- What you are asked to do
According to the article about Bryan Shaw, what ERA did he end the 2016 season with?

- Extract
● ● ● ● ● ● ●

Colorado Rockies: Is it time to worry about Bryan Shaw?
By Colin Gaiser
Obviously, we are talking about a small sample size, only 10.2 innings in 13 appearances so far. That nasty outing on April 20 accounts for five of his nine earned runs on the season. And his batting average for balls in play (BABIP) is an insane .389, which is bound to stabilize to something closer to his career average is .290 or last season’s .311. Sure, Coors and its massive outfield will keep his BABIP a little inflated, but expect this number to decline quite a bit.
This also isn’t Shaw’s first poor start to a campaign. His second appearance of 2016 was similar to his rough night against the Cubs, as he gave up five earned runs on four hits, a walk, and a home run against the Chicago White Sox. A few appearances later, he allowed two home runs and four earned runs against the New York Mets. (Just to have some “fun” with a small sample size, at that point his ERA was 24.50 and his FIP was 14.25.) But he would rediscover his form and end the season with an ERA of 3.24 and a FIP of 3.94.

● ● ● ● ● ● ●

- Provided data
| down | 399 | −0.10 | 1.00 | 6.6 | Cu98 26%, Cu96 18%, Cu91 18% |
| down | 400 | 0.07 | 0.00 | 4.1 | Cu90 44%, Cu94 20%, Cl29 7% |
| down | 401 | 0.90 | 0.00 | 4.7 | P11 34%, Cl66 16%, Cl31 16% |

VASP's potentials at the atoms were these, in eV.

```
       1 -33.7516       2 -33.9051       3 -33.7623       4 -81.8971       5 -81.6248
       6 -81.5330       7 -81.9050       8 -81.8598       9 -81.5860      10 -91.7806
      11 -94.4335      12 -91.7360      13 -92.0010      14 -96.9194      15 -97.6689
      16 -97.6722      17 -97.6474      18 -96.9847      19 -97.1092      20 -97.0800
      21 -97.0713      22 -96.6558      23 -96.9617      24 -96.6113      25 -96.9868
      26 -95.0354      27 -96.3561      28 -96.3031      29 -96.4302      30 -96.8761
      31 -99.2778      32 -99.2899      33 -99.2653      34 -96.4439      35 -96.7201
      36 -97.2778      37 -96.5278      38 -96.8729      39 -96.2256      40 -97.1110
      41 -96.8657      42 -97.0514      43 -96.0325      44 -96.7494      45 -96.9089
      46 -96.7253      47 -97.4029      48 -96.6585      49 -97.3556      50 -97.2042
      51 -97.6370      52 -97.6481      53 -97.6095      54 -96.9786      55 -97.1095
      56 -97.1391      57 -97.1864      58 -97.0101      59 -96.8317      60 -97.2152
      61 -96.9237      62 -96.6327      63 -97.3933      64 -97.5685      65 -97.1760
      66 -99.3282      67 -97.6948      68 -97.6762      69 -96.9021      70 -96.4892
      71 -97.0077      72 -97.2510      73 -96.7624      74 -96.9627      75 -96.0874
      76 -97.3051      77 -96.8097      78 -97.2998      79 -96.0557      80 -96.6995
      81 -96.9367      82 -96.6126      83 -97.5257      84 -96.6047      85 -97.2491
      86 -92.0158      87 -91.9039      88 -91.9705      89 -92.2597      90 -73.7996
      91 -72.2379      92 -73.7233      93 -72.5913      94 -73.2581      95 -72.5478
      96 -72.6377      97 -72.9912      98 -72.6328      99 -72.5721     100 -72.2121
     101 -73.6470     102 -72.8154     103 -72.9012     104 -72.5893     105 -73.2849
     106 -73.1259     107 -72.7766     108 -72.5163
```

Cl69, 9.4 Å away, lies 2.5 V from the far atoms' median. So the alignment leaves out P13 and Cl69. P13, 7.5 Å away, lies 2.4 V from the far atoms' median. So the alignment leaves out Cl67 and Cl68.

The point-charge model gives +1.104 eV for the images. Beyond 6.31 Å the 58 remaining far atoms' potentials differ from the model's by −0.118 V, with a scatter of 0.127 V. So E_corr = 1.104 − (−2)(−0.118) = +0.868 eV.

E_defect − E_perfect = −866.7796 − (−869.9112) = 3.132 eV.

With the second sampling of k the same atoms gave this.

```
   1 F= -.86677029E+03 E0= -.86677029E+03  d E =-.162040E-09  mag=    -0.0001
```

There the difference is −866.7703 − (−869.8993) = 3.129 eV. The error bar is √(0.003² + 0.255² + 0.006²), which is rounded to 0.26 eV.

● ● ● ● ● ● ●

- Exercise solution
3.24